> _WHAT TO DO_
Using the text on cued-recall learning curves in Experiment 2, state which correction was applied to the pairwise comparisons.

> _PROVIDED TEXT_
Standard and pure-study cued-recall learning curves in Experiment 2

Proportions correct on both the initial and final tests for each of the six conditions are reported in Table 2. The initial recall data in the top row are the same as those in Fig. 2, and the proportions of recall on the final test in the second row are the new data. Recall that in our procedure, subjects used a different list of word pairs for each condition used in creating the pure-study learning curve, as well as one additional list for the standard condition. Examining the second row, one can see that performance increased with the number of study opportunities in the repeated-study condition, but that the alternating study–test (standard) condition produced the best overall recall by a rather wide margin (.77 in the standard condition vs. .52 in the repeated-study condition with five study trials, a 25% gain with numbers of study trials equated).

Table 2 Recall performance on the initial test and on the final test, as well as forgetting, in Experiment 2

The data in the second row of Table 2 were submitted to a one-way ANOVA that showed an effect of condition [F(5, 115) = 47.50, η 2p = .67]. Pairwise comparisons (Bonferroni corrected to the .05 level) indicated that final performance was significantly greater in the standard condition (M = .77) than in all of the repeated-study conditions. In addition, studying once and studying twice in the repeated-study conditions were significantly different from each other and from all other conditions. No other pairwise comparisons were significant.

Also shown in Table 2 are the proportions forgotten between the initial tests and the final tests for the repeated-study conditions, as well as from the final test during learning to the final test in the experiment for the standard condition. Forgetting was measured as the difference between the initial and the final test in each case, divided by the initial score to create a proportional measure of forgetting (Loftus, 1985). An examination of the third row of Table 2 indicates that the more study trials the subject experienced, the less forgetting occurred from the initial learning phase to the final test in general. Additionally, when comparing the Study 5 and standard conditions, it appears that similar rates of forgetting existed and that forgetting was negligible under both conditions. To summarize, when subjects learned using the standard procedure, they were able to learn more, and proportionally, they were able to retain the information, yielding greater performance on the final test overall.

Discussion

The results of Experiment 2 showed the same pattern as in Experiment 1: The standard study–test learning procedure produced greater recall in paired-associate learning than did the pure-study procedure. Thus, the standard study–test procedure produces more learning than does one composed only of study trials. The shapes of the learning curves for paired-associate learning in Fig. 2 are different from those in free recall shown in Fig. 1, with the paired-associate learning functions appearing more nearly linear. Of course, this is partly due to the fact that fewer trials were given in Experiment 2, so subjects had not reached asymptote. However, the fact that the learning curves appear to differ for free recall and paired-associate learning has been known for many years. Recently, Leibowitz, Baum, Enden, and Karniel (2010) argued that not all learning curves are exponential in shape and that a sigmoid function (with initially increasing and then decreasing improvement) may be more representative of learning in certain cases. This issue lies outside the scope of the present study.

> _DATA SHOWN_

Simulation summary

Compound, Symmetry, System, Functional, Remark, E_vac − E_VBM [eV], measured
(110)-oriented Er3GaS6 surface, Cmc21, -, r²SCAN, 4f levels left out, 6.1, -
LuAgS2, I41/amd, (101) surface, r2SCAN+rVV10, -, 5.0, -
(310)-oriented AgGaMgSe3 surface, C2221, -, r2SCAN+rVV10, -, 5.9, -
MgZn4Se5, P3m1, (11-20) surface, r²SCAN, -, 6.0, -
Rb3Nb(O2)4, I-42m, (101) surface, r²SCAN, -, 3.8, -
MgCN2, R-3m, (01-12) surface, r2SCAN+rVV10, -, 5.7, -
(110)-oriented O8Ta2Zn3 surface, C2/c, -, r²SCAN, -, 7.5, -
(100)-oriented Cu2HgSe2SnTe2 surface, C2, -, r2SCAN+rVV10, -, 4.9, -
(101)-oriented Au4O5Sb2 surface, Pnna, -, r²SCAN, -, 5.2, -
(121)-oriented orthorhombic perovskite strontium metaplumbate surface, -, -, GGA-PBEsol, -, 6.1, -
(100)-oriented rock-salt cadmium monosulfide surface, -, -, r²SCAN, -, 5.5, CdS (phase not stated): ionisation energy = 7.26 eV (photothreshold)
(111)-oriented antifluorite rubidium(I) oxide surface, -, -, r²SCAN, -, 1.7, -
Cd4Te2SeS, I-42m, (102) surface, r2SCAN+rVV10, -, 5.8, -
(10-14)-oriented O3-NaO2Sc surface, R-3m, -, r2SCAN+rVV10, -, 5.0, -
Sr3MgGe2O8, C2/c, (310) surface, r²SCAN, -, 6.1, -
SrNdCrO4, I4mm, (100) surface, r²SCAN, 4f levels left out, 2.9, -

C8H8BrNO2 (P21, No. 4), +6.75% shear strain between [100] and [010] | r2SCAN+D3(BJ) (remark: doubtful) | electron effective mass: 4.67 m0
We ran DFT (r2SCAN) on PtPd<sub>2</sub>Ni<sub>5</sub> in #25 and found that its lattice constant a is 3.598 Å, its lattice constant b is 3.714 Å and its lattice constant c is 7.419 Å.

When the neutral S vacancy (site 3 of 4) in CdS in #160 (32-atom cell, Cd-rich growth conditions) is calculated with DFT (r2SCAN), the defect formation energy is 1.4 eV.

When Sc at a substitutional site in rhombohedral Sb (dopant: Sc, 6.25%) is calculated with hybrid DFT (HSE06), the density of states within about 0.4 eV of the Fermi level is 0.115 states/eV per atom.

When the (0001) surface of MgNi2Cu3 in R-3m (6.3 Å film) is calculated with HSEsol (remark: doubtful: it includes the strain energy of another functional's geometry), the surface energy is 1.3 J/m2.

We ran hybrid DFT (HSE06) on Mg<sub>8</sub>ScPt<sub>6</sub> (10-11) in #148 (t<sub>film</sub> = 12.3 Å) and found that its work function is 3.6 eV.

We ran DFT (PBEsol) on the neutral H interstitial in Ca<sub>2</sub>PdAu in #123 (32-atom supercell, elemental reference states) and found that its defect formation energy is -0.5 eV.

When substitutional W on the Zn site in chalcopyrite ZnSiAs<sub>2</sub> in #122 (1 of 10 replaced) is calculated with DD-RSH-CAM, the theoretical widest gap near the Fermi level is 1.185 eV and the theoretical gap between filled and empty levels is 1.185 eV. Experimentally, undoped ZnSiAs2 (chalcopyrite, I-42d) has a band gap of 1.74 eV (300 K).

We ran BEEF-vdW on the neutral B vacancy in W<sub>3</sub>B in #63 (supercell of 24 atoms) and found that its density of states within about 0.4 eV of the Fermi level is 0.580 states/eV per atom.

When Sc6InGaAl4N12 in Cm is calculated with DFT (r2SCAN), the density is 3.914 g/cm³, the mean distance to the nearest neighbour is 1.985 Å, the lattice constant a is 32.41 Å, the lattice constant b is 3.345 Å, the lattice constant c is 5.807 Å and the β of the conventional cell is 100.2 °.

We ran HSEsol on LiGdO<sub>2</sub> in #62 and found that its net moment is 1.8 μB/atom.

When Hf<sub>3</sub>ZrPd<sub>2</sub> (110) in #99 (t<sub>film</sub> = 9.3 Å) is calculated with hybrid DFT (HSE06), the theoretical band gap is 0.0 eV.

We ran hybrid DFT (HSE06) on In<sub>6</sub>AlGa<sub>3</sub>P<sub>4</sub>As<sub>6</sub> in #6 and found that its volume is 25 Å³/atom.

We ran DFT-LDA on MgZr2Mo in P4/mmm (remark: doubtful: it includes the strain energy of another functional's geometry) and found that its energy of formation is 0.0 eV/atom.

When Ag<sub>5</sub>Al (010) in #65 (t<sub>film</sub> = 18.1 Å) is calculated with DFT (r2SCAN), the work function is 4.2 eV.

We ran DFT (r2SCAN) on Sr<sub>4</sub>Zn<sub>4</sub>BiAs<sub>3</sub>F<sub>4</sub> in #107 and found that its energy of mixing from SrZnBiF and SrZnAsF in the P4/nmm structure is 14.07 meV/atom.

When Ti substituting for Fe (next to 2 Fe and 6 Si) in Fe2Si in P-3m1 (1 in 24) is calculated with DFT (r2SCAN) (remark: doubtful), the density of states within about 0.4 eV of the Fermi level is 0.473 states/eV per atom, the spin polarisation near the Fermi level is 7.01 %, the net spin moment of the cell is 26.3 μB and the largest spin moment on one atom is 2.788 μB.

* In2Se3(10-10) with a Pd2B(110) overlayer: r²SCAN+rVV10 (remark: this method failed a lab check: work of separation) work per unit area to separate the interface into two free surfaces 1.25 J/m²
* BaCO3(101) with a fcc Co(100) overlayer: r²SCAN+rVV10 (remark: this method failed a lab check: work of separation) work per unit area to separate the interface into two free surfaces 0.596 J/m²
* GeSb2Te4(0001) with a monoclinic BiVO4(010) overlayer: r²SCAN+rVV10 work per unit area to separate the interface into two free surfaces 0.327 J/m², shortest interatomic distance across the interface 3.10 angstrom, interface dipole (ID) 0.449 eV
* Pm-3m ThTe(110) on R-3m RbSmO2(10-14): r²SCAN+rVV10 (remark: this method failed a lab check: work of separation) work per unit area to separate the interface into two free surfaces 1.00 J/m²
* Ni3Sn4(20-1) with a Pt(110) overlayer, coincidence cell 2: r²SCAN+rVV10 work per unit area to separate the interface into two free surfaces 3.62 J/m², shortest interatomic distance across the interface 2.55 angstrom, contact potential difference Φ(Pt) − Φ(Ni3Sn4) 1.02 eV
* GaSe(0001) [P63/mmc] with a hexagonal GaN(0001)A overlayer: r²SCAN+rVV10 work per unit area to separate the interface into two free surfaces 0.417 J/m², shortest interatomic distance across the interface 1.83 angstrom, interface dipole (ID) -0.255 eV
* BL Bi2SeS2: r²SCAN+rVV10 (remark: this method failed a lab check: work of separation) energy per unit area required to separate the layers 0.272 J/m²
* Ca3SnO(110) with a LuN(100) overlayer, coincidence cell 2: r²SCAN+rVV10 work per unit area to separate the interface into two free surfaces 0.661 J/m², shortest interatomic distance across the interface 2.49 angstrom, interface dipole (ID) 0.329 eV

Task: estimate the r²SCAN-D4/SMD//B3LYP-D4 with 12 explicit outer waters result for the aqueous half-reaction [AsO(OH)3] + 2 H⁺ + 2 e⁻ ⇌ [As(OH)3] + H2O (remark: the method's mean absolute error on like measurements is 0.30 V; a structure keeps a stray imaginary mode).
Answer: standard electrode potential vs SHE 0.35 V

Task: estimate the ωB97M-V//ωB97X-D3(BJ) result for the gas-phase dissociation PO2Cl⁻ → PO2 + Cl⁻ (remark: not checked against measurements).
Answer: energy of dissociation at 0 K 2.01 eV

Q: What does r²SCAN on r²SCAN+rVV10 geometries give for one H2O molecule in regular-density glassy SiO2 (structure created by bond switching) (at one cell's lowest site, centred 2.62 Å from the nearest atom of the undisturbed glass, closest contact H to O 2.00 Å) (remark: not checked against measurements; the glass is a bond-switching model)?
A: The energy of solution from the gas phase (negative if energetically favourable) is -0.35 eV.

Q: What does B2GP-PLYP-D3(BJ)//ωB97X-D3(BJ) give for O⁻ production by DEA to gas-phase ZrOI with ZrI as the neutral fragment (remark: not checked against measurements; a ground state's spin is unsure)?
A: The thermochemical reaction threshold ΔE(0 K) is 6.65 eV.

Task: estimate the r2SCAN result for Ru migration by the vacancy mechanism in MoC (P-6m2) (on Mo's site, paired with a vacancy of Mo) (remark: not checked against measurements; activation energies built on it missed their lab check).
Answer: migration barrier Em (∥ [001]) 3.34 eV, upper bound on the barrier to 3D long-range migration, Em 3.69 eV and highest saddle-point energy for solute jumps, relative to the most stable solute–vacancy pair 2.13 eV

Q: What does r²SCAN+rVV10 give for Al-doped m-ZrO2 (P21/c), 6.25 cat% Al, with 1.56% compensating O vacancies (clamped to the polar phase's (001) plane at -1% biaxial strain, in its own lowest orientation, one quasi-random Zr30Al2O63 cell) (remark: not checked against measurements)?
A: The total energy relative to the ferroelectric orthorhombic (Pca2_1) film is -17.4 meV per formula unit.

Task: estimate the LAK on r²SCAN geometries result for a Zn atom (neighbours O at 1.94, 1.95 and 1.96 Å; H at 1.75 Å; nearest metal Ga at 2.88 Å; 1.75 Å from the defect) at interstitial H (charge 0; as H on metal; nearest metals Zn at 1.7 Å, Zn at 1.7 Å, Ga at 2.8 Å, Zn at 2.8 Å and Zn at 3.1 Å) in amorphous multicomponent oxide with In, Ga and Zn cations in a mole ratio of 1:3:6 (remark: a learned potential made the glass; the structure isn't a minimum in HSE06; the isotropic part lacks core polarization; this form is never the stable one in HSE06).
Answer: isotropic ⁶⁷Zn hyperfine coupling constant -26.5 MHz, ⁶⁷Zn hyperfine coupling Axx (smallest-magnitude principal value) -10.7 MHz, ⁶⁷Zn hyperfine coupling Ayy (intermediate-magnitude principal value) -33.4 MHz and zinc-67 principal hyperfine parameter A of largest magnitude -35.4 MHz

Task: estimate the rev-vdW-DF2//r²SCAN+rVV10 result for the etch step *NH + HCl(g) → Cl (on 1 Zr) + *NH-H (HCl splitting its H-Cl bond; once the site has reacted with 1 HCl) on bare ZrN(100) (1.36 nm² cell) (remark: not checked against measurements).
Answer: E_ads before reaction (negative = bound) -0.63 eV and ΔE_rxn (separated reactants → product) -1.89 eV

> _COMPLETED TASK_
The Bonferroni correction, to the .05 level.